Rachel Reeves’ “communist” five‑year plan, heavy on debt‑funded schemes and regulation, is already crushing Britain’s private sector, a financial expert has claimed. The withering assessment follows January’s GDP figures showing zero growth, prompting concerns that Labour’s economic policies are masking a private-sector decline while inflating the headline numbers with government spending and compliance costs.

Economic commentator Bob Lyddon was blunt: “This is a Communist economy with huge white‑elephant schemes as part of a Five Year Plan.” Mr Lyddon argued that much of the measured GDP is artificial, driven by debt‑funded public programmes rather than real wealth creation.

Mr Lyddon said that while headline GDP is flat, “the private sector is in deep trouble”, squeezed by a combination of high taxes, regulation, and state-directed investment. Mr Lyddon, who outlined his ideas in a blog on his website added: “The private sector is squeezed out of investment monies, as Reeves’ public schemes eat up whatever is available.”

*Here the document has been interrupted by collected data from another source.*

# Output of a DFT surrogate for real and hypothetical materials (not simulated directly)

Formula & Space group & Functional & Result \\
\hline
SrMg2Hg3F12 & P21 & ML-r²SCAN and r²SCAN+rVV10 & ion-clamped dielectric constant 2.7 \\
monoclinic FrTlZnCl$_{4}$ & P2$_{1}$/m, monoclinic & ML-r²SCAN+rVV10 & electron effective mass 0.8 mₑ \\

Machine-learning estimates for known or invented materials

Crystal, Symmetry, Method, Hole density of states mass [m_e]
Li2BaPH, Cmcm, ML-r2SCAN meta-GGA, 0.94
Mg30NiTiO32 (magnesium nickel titanium oxide), "P4/mmm, No. 123", ML-r2SCAN+U, 18.0
Li2FeO2 (lithium iron oxide), "C2/m, No. 12", ML-r2SCAN+U, 12.9
Sc2As2Se3S3, P1, ML-r2SCAN+rVV10, 1.56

cobalticyanic acid (CoC6N6H3) [No. 162] by ML-DFT (r2SCAN) -> ε_elec from r2SCAN 2.61
MnW7Si16O48 [C2] by ML-r2SCAN+U and HSE06 -> optical permittivity ε_opt 3.23
Ba3Fe2V4O14F2 [No. 12] by ML-hybrid DFT (HSE06) -> optical permittivity ε_opt 3.68
SrCa3Co8O16 [No. 61] by ML-hybrid DFT (HSE06) -> optical permittivity ε_opt 5.04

# Neural-network predictions for possibly hypothetical materials (not calculations)

We ran ML-r2SCANh on La4Sc2O9 (P-1) and found that its low-frequency dielectric constant is 23.
When Si16C15O (Pm) is calculated with ML-r2SCAN and HSE06, the low-frequency dielectric constant is 10.
When Zn2TiGeO6 (R3) is calculated with ML-r²SCAN, the low-frequency dielectric constant is 27.
We ran ML-r²SCAN on Ca3N2 (R32) and found that its low-frequency dielectric constant is 16.
When RbScF4 (Pbcm) is calculated with ML-r2SCAN+U and HSE06, the low-frequency dielectric constant is 8.
When Y4Zr3O12 (P1) is calculated with ML-r²SCAN, the low-frequency dielectric constant is 20.
When SrCaMnTiO6 (Pc) is calculated with ML-r²SCAN, the low-frequency dielectric constant is 57.
When Ag2GeSeS2 (Cc) is calculated with ML-r²SCAN, the low-frequency dielectric constant is 11.
When ordered AlAs0.5P0.5 (P2_1/c) is calculated with ML-r2SCAN and r2SCAN+rVV10, the low-frequency dielectric constant is 10.
When Sb2Te3 (P6_3mc) is calculated with ML-r²SCAN, the low-frequency dielectric constant is 121.
When Pb2Ti5O12 (P21/m) is calculated with ML-r2SCAN+U, with HSE06's ε∞, the low-frequency dielectric constant is 43.
We ran ML-r2SCAN+U and HSE06 on ordered Ta0.5Nb0.5VO3 (R3) and found that its low-frequency dielectric constant is 18.
When TiMn2NbAlV4O14 (P-1) is calculated with ML-PBEsol+U, the low-frequency dielectric constant is 25.
We ran ML-r2SCANh on K2O2 (P6_3/mmc) and found that its low-frequency dielectric constant is 6.0.
When Ba3Zr2Se7 (Imm2) is calculated with ML-r2SCAN and r2SCAN+rVV10, the low-frequency dielectric constant is 45.
When Ra3Ac2La2O9 (R3) is calculated with ML-r²SCAN, the low-frequency dielectric constant is 31.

Estimates, from a fitted model

# ML-estimated Young's modulus [GPa]; ML-estimated formation enthalpy [eV/atom]; ML-estimated Debye temperature [K]; ML-estimated bulk modulus [GPa]
BrF$_{6}$Na = 24 -1.4 234 15.7
Ga$_{0.8}$Fe$_{1.2}$O$_{3}$ = 210 -1.9 584 191
Y$_{2}$CuTe$_{2}$Mo$_{0.08}$S$_{1.92}$O$_{14}$ (P$\bar{1}$) = 80 -2.1 363 54
Al$_{0.2}$Pt$_{0.6}$Co$_{6.32}$W$_{0.88}$ (Pm$\bar{3}$m) = 270 -0.07 419 230
Ta$_{0.03}$Nb$_{0.97}$N$_{0.98}$ (Fm$\bar{3}$m) = 390 -1.1 416 297
Ni$_{0.28}$Cu$_{0.72}$ (Fm$\bar{3}$m) = 160 0.00 376 154
CaLi$_{2}$SiTe$_{4}$ = 30 -0.9 183 28.3
Bi3Se2Te2 = 49 -0.23 162 42.0
N$_{3}$Nb$_{3}$Sr$_{7}$V$_{7}$ = 77 -0.36 253 66
Ta0.2Fe0.8 = 250 -0.10 377 185
Ce$_{0.98}$Bi$_{0.02}$Co$_{1.83}$As$_{2}$ = 150 -0.79 310 91
Bi$_{2}$O$_{11}$Se$_{4}$ = 50 -1.0 235 32.5
ORh$_{4}$ = 220 -0.18 353 242
GaNNbTi = 280 -1.1 514 195
Cu$_{5}$Ta = 180 0.02 330 164
GaSn$_{3}$ = 50 -0.06 190 51
Fe$_{6}$La (Pm$\bar{3}$m) = 130 0.00 321 99
Ti$_{0.54}$Ta$_{0.2068}$Nb$_{0.0132}$Cr$_{0.24}$C = 460 -0.72 774 270
GaMn$_{2}$N = 180 -0.42 428 129
Sn6NiSiN4 = 110 -0.15 297 91
CoTaTi = 190 -0.27 319 185
Be$_{2}$Hf (P6$_{3}$/mmc) = 230 -0.27 431 132
Ti0.39Ta0.58Mn0.0018Cr0.0282C = 514 -0.8 660 304
In$_{4}$Nd$_{3}$Pt$_{10}$Tm = 130 -0.9 226 138
Cr2Se = 90 -0.36 290 91
Cu$_{3}$In$_{0.02}$Sn$_{0.98}$ = 120 -0.05 297 114
Ti$_{0.144}$W$_{0.216}$Ta$_{0.43}$V$_{0.21}$C = 490 -0.58 607 322
VCoP = 310 -0.79 596 205
Bi$_{5}$MnTb$_{3}$ = 54 -0.72 147 62
Nb$_{3.53}$Ge$_{0.47}$ = 190 -0.17 312 180
Co$_{2}$P$_{2}$Rb = 100 -0.61 316 59
C$_{3}$CsTi$_{2}$V$_{2}$ = 180 -0.56 463 118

Government spending on services such as healthcare or social work “boosts GDP, at the price of higher future taxes for everyone to repay the borrowing,” Mr Lyddon said. Regulatory compliance costs, from Making Tax Digital software to employment law, similarly inflate GDP without improving productivity. Mr Lyddon noted: “If it isn’t Making Tax Digital, it’s the Employment Rights Act.”

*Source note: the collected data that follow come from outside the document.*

Au3Zn on ZnS(110) by ML-DFT-r2SCAN => interfacial energy γ 0.8 J m-2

Estimates, from a fitted model

# ML-estimated Debye temperature [K]; ML-estimated thermal conductivity κ [W/(m K)]
Al1 Pt2 Sc1, 217 29
Ag1 Nb1 O2, 334 18
NdW2, 223 17
Li13Ge5 [P-3m1], 423 23
Ru3 Sr1, 237 14
Cr3 Fe5 O12, 596 8
Ir1 Mg2 Nd1, 221 15
Ge1 N1 Re2 Tb1, 310 9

Estimates, from a fitted model

For each compound: ML-estimated formation enthalpy [eV/at.]; ML-estimated modulus of rigidity [GPa]; ML-estimated bulk modulus B [GPa]
Sc3Al10 -0.46 68 86
Eu5O9 -3.19 62 162
Rb2TeO4 -1.64 14 32.9
SiHf3 -0.60 75 135
Ce2MnO3 -3.15 59 121
Nd0.5La0.5CoO2.992 (space group #167) -2.55 80 157
Rh3Se4 (space group #227) -0.44 43 103
Cs2AgSmCl6 -2.18 11 26.1
PtSe (space group #84) -0.33 34 123
CoB2 -0.19 140 255
Cd4TeCl6 -1.15 11 27.1
Gd5Sn3 -0.81 36 57
Fe1.2Sb0.8O4 -1.66 100 213
phosphorus(V) chloride (PCl5) (space group #15) -0.75 4.5 7.7
LiMnTlCd2 -0.10 22 46.7
N8O3 0.33 4.5 7.6
MnI4 -0.43 7.2 13.1
Fe3N0.99S0.11 -0.11 69 166
Na2H2SO5 -1.72 16 31.8
Al3Ir -0.70 73 150
RbGdCl4 -2.54 10 23.8
NbAl1.1Cu0.9 (space group #194) -0.38 90 161
YCF4 -3.20 24 57
Sr2MnMoS6 -1.42 22 50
Predictions of a model fitted to DFT for known or invented materials (not simulated directly)

Q: What does ML-r²SCAN give for LiTlZnSe$_{2}$ in C2/m?
A: The formation enthalpy is -0.86 eV per atom.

ML-r2SCAN predicts that amorphous Si68Ti32 oxide (remark: a learned potential made the glass) has a ΔEf of -2.9 eV/atom.
ML-HSE06 gives Si0.91Y0.09O1.702N0.168 glass (remark: a learned potential made the glass) an estimated gap with tail states of 5.1 eV.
Estimates, from a fitted model

# ML-estimated fundamental gap [electron volts]; ML-estimated volume per atom V₀ [Å³]; ML-estimated θ_D [K]
Ga1.8Ge4.2Te10Pb: 0.72 30.9 162
BaNdLu0.1In0.9O4: 4.03 15.67 369
Sr0.97Ba0.03O: 5.58 17.24 416
DyInK2S2Te2: 2.20 30.8 188
Bi4CdTe7: 0.26 33.1 154
CsPrSiS4: 3.69 27.5 208
Mo2O8TbTl: 3.22 15.41 277
K2SiB4O9: 6.83 12.14 518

Neural-network predictions for known or invented materials (not simulated directly)

Calculations on Ti2Zr3MnC6 (space group C2/m) with ML-r²SCAN yield a cohesion energy of 7.09 eV atom⁻¹. With ML-r²SCAN, we obtain for titanium(IV) pyrophosphate (TiP$_2$O$_7$) (space group No. 14) an intensity of the strongest IR band of 2793 km/mol. Calculations on YMo$_3$(FeO$_3$)$_4$ (space group No. 155) with ML-HSE06 yield a refractive index anisotropy (Δn) of 0.101. With ML-r2SCAN+U+rVV10, we obtain for NaMo$_2$Te$_6$ (space group No. 12) a small-sphere absorption in water over the 700–1350 nm range of 3.56 μm²/μm³. With ML-r2SCAN+rVV10 and r2SCAN, we obtain for ordered Mg$_{0.75}$Cd$_{0.25}$Te (space group No. 121) a maximum longitudinal piezoelectric voltage coefficient of 58 mV m/N. Calculations on LaAgBi (space group No. 129) with ML-r²SCAN yield a magnetic moment of 0.019 μ_B/atom. Calculations on Sr$_2$Zn(BO$_3$)$_2$ (space group No. 166) with ML-r2SCAN shifted to the HSE06 gap yield a Δn(λ → ∞) of 0.081. With ML-r2SCAN+U, we obtain for CuTi$_4$(AsO$_4$)$_6$ (space group No. 148) a conduction-band density-of-states effective mass of 11.2 m₀. With ML-r2SCAN shifted to the HSE06 gap, we obtain for Ca$_4$Cu$_5$Ni$_6$Br$_4$O$_{10}$F$_6$ (space group No. 139) a V$_d$ of 11.1. With ML-r²SCAN, we obtain for HfTi$_5$In$_6$ (space group No. 71) an elastic stiffness C44 of 82.4 GPa. Calculations on Bi$_3$Mg$_2$V$_3$O$_{14}$ (space group No. 166) with ML-r2SCAN with spin–orbit coupling yield a linear spin-splitting coefficient of the conduction band of 0.0000 eV Å. Calculations on NiRh$_5$Cu$_4$ (space group No. 123) with ML-r²SCAN yield an electron spin polarisation at ε$_F$ of -24 %. With ML-r2SCAN shifted to the HSE06 gap, we obtain for Hf$_2$Pd$_2$InBi (space group No. 122) a refractive index at 589 nm of 5.08. With ML-r²SCAN, we obtain for Ca4NiN (space group C2/c) a minimum plasma frequency of 1.56 eV. Calculations on TiCu$_4$Ga (space group No. 65) with ML-r²SCAN yield a transverse elastic wave velocity v$_t$ of 2.56 km/s. With ML-r²SCAN, we obtain for CdZnSiTe$_2$Se$_2$ (space group No. 5) a maximum ω$_{LO}$(Γ) of 415 1/cm. Calculations on SrCa3Pd3PtBr6Cl18 (space group C2/c) with ML-r2SCAN+rVV10 yield a density ρ of 3.61 g cm⁻³. Calculations on Th4Ti2InN2 (space group R-3m) with ML-r²SCAN yield a width of the hyperbolic region of 0.000 eV. With ML-r2SCAN+rVV10 shifted to the HSE06 gap, we obtain for Mg(ClO4)2 (space group R-3) a refractive index n (λ → ∞) of 1.585. Calculations on ZrCa2Se4 (space group Pbam) (at 300 K) with ML-r2SCAN+rVV10 yield a percentage share of four-phonon interactions in the scattering of heat-conducting phonons of 15.1. With ML-r2SCAN+rVV10 and r2SCAN, we obtain for Ra$_9$Cr$_6$SnSe$_{20}$ (space group No. 15) a m* (hole polaron) of 2.63 m₀. Calculations on Co$_3$Sn$_2$Se$_2$ (space group No. 166) with ML-r²SCAN yield a fractional change in magnetic moment per fractional change in volume of 2.43. Calculations on Hf$_3$AuIr$_2$GaAl$_2$ (space group No. 38) with ML-r²SCAN yield a V/N of 17.4 Å3/atom. With ML-HSE06, we obtain for the C$_{17}$H$_{16}$O$_3$S(10-1) surface (space group No. 2) (from the bulk band edges) an EA of 2.15 eV.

Formula, Symmetry, Functional, Result
RbFeSnTe4, Pnma, ML-r2SCAN+U, Young's modulus 19.1 GPa
Y6Co2Ca, Immm, ML-r2SCAN meta-GGA, transverse sound speed 2.17 km/s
- Ba3Al2ScO9 (space group P-3m1): ML-HSE06 hybrid DFT estimated band-gap energy 0.00 eV
- Na3Li6Mg2RuO9 (space group P-1): ML-HSE06 hybrid DFT estimated band-gap energy 2.97 eV
- KAlSn5 (space group P3_121): ML-HSE06 hybrid DFT estimated band-gap energy 0.73 eV
- BaSr3Cd4Te4Se4 (space group Pccn): ML-GW (G0W0@r²SCAN) estimated band-gap energy 2.55 eV
- Ga6SiS4 (space group Cmcm): ML-HSE06 hybrid DFT estimated band-gap energy 0.84 eV
- BaCrO(AsO4) (space group P212121): ML-HSE06 hybrid DFT estimated band-gap energy 3.91 eV
- Sb4Se5Cl2 (space group Pnma): ML-HSE06 hybrid DFT estimated band-gap energy 1.84 eV
- Cd2MoO4(TeO3) (space group P21): ML-GW (G0W0@r²SCAN) estimated band-gap energy 5.35 eV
Estimates, from a fitted model

# ML-estimated volume per atom [Å³/atom]; ML-estimated coefficient of thermal conductivity [W/mK]; ML-estimated Vickers hardness [GPa]; ML-estimated melting point [K]
CuNiSnS4: 18.2 1.6 3.30 1100
F3KPb: 19.6 1.1 1.15 880
CaSi6Se6BrO2: 26 1.3 2.60 950
RbYb(WO4)2 (C2/c): 13.3 3.0 6.4 1700
Sr3Cr3FeBi6Sb2: 27 3.2 1.77 1100
EuC2S2O2: 17.7 2.1 2.67 820
Ge2H6MnO6: 10.7 1.6 2.10 650
Ru(SeS3)2: 23 3.4 1.88 630
Li3Co2S4: 16.9 2.9 2.53 1200
HgBiSe2I: 30 0.42 0.64 830
AlH12C3N: 9.8 2.3 1.30 310
H6FeC10NSe2Cl4: 15.3 2.0 1.81 550
FeHO: 8.8 4.5 4.12 980
Be13Br: 9.4 46 11.7 1800
Cr2SmS: 17.5 4.5 5.3 1900
TlMnSClO4: 17.1 1.1 1.61 920
K2CuH4S2O10: 11.6 1.9 2.63 720
FeMgCo4: 12.5 31 3.66 1400
LaO0.72F0.28BiSe2: 25 1.1 1.65 1400
ClHo21O34Rb6: 15.8 2.0 6.6 2300
As3CsO12Sn2: 15.1 4.1 4.99 1400
AgKI2: 37 0.41 0.247 690
RbCrBr3: 31 0.66 0.87 920
Y4Zn7S13: 22 1.9 3.12 1500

# A fitted model's guesses (not simulated directly)

When the (112) surface plane of V3Lu2Ge4 [Pnma, orthorhombic] is calculated with ML-DFT-r2SCAN, the work function is 4.07 eV.
We ran ML-DFT-r2SCAN on a largely disordered MoSr electrode on Al2O3, interfacial oxygen 7 nm⁻² (remark: a learned potential made the glass) and found that its unrelaxed work of separation is 2.37 J/m².
When Gd2Y8Si2Ni6Os [I-4, tetragonal] is calculated with ML-r2SCAN+rVV10, the energy of formation is -0.43 eV/atom.
When In0.5625Ga0.4375As0.5625P0.4375/Al0.75In0.25As0.5625Sb0.4375 on InAs0.8125P0.1875(110) is calculated with ML-HSE06 with spin–orbit coupling (remark: this method failed a lab check), the electron barrier from the first layer into the second is 1.03 eV.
Values estimated by a neural network for known or invented materials (not first-principles results).

With ML-r2SCAN, we obtain for a neutral tantalum monovacancy (V_Ta) in cubic Ta₄C₃As (space group Pm-3m) (Ta-rich) an energy of formation of 0.93 eV.
With ML-r2SCAN+rVV10, we obtain for a neutral scandium monovacancy (V_Sc) in rhombohedral CoSc₇Br₁₂ (space group R-3) (Sc-rich) an energy of formation of 1.53 eV.
Calculations on a neutral sulfur monovacancy (V_S) in orthorhombic PdAuAsS₂ (space group Cmc2₁) (S-rich) with ML-r2SCAN yield an energy of formation of 1.15 eV.
With ML-r2SCAN, we obtain for a neutral zinc monovacancy (V_Zn) in cubic MgAuZn₂ (space group F-43m) (Zn-rich) an energy of formation of -0.21 eV.
With ML-r2SCAN, we obtain for a neutral In vacancy in BaLaIn (space group P4/nmm) (In-rich) an energy of formation of 1.89 eV.
Calculations on a neutral gold monovacancy (V_Au) in cubic AuRu₃ (space group Pm-3m) (Au-rich) with ML-r2SCAN yield an energy of formation of 1.30 eV.
With ML-r2SCAN+rVV10, we obtain for a neutral palladium monovacancy (V_Pd) in rhombohedral PdGeTe (space group R-3m) (Pd-rich) an energy of formation of 2.02 eV.
Calculations on a neutral oxygen monovacancy (v_O) in tetragonal La₂VAgAs₂O₂ (space group P-4m2) (O-rich) with ML-r2SCAN yield an energy of formation of 6.02 eV.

State-backed initiatives, including Net Zero projects, also appear in GDP immediately but are fully debt-funded, creating a short-term “sugar rush” of growth while leaving households and businesses to bear long-term costs. Mr Lyddon warned: “An orgy of spending in the short term will be followed by a colossal financial hangover.”

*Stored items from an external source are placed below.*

compound; symmetry; theory; predicted band-gap energy [eV]
SrRh2Se4; No. 11; ML-r2SCAN meta-GGA; 0.71
TaNiRuPd; No. 47; ML-r2SCAN meta-GGA; 0.00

compound	symmetry	method	B0 [GPa]
Cu₂MgO₄	P4₂/mmc, no. 131	ML-r2SCAN+U	88
Ra₃Sr₃NdYO₈	R3m, no. 160	ML-r2SCAN+rVV10	89
Mn₂In₁₅Co₉F₃₈	I4/mmm, no. 139	ML-r2SCAN+U	61
Sr₅Mg₄Ga	Pm, no. 6	ML-DFT (r2SCAN)	21.4
HgGeCl₆	R-3, no. 148	ML-DFT (r2SCAN)	15.6
Tb₂AlCrNiAu	P-62m, no. 189	ML-DFT (r2SCAN)	93
RbSr₂Ta₂O₆(GaO₃)	P6₃/mmc, no. 194	ML-DFT (r2SCAN)	150
AgCo₃F₉	P2₁/m, no. 11	ML-DFT (r2SCAN)	71
RhPd₂Te₃S₃	P31m, no. 157	ML-r2SCAN+rVV10	63
TiNb₈Mo₃O₃₂	P1, no. 1	ML-DFT (r2SCAN)	126
AlWO₄	Cmmm, no. 65	ML-r2SCAN+U	252
CdMnSe2	P-4m2	ML-r2SCAN+rVV10	54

# Neural-network predictions

With ML-r²SCAN, we obtain for TaNb5Ga2Se3 (Cm) a plasma frequency of 2.30 eV.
Predictions of a model fitted to DFT for possibly hypothetical materials

When monoclinic CuNiSb2H6Br2 [C2, no. 5] is calculated with ML-r2SCAN, the E_f is -0.1 eV/atom. We ran ML-r2SCAN on Bi2Ge2O7 [Fd-3m] and found that its E_f is -1.5 eV/atom. We ran ML-r2SCAN on Sr2PdV2O8 [C2/m] and found that its E_f is -2.6 eV/atom. When triclinic HgGaAsCl2 [P1, no. 1] is calculated with ML-r2SCAN, the E_f is -0.8 eV/atom.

Approximate values from a learned model

Task: estimate the ML-HSE06 result for K3BiH7 (space group Cm, No. 8).
Answer: estimated band gap 2.33 eV

Task: estimate the ML-HSE06 result for Ta18H12FBaO3 (space group P-1, No. 2).
Answer: estimated band gap 0.00 eV

Q: What does ML-HSE06 give for K2CuPtCl6 (space group I4/mmm, No. 139)?
A: The estimated band gap is 1.46 eV.

Task: estimate the ML-HSE06 result for InGe3O3Pa3 (space group P-31m, No. 162).
Answer: estimated band gap 0.00 eV

Q: What does ML-HSE06 give for ordered IrCd0.5Zn0.5 (space group Fm-3m, No. 225)?
A: The estimated band gap is 0.00 eV.

Q: What does ML-HSEsol give for SrCd16Zn15Te32 (space group P-42m, No. 111)?
A: The estimated band gap is 1.75 eV.

Q: What does ML-GW (G₀W₀@r²SCAN) give for RbTiI3 (space group P42/mmc, No. 131)?
A: The estimated band gap is 2.17 eV.

Task: estimate the ML-HSE06 result for Ba12TiO8(O2)6 (space group P-4, No. 81).
Answer: estimated band gap 3.49 eV

Q: What does ML-HSE06 give for Lu2Zr4Ta3Al3 (space group P1)?
A: The estimated band gap is 0.00 eV.

Q: What does ML-GW (G₀W₀@r²SCAN) give for Mg5Zn2Sn2O11 (space group R3, No. 146)?
A: The estimated band gap is 5.09 eV.

Task: estimate the ML-DD-RSH-CAM with spin-orbit coupling result for Al2O(TeO3)2 (space group P-3m1, No. 164).
Answer: estimated band gap 6.06 eV

Q: What does ML-DD-r²SCANH with spin-orbit coupling give for Sn3N4 (space group Fd-3m, No. 227)?
A: The estimated band gap is 1.77 eV.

In her Mais lecture, Ms Reeves defended her approach, highlighting structural reforms, regional fiscal devolution, and technological investment as essential for sustained growth. She stressed that closer alignment with the EU and empowering regional leaders to manage tax revenues would unlock opportunities across England.

Critics, however, see a disconnect between Ms Reeves’s rhetoric and the effects of her policies. Mr Lyddon said the Chancellor’s measures “directly cause parts of GDP to expand without the creation of wealth” and predicted prolonged strain on private business. Mr Lyddon warned: “Any profit is taxed to the hilt, even if a profit is made, which becomes increasingly unlikely.”

While Labour supporters argue the measures are forward-looking, aimed at tackling geographic inequality and boosting innovation, Mr Lyddon contends the reality is different: “Underneath the flatlining GDP figure, Reeves is ransacking the private economy.”

The debate highlights the limitations of GDP as a measure, particularly when government borrowing, compliance costs, and state-directed investment inflate output figures without strengthening private enterprise. Observers warn that unless investment and productivity recover, the flat headline may conceal a worsening structural slowdown.

With energy prices still high, inflation pressures persisting, and business confidence mixed, the government faces mounting scrutiny over whether its strategy can balance immediate economic stability with long-term growth. Mr Lyddon’s stark warning has crystallised opposition fears: “This isn’t measured GDP growth — this is simply wealth redistribution and debt counting as output.”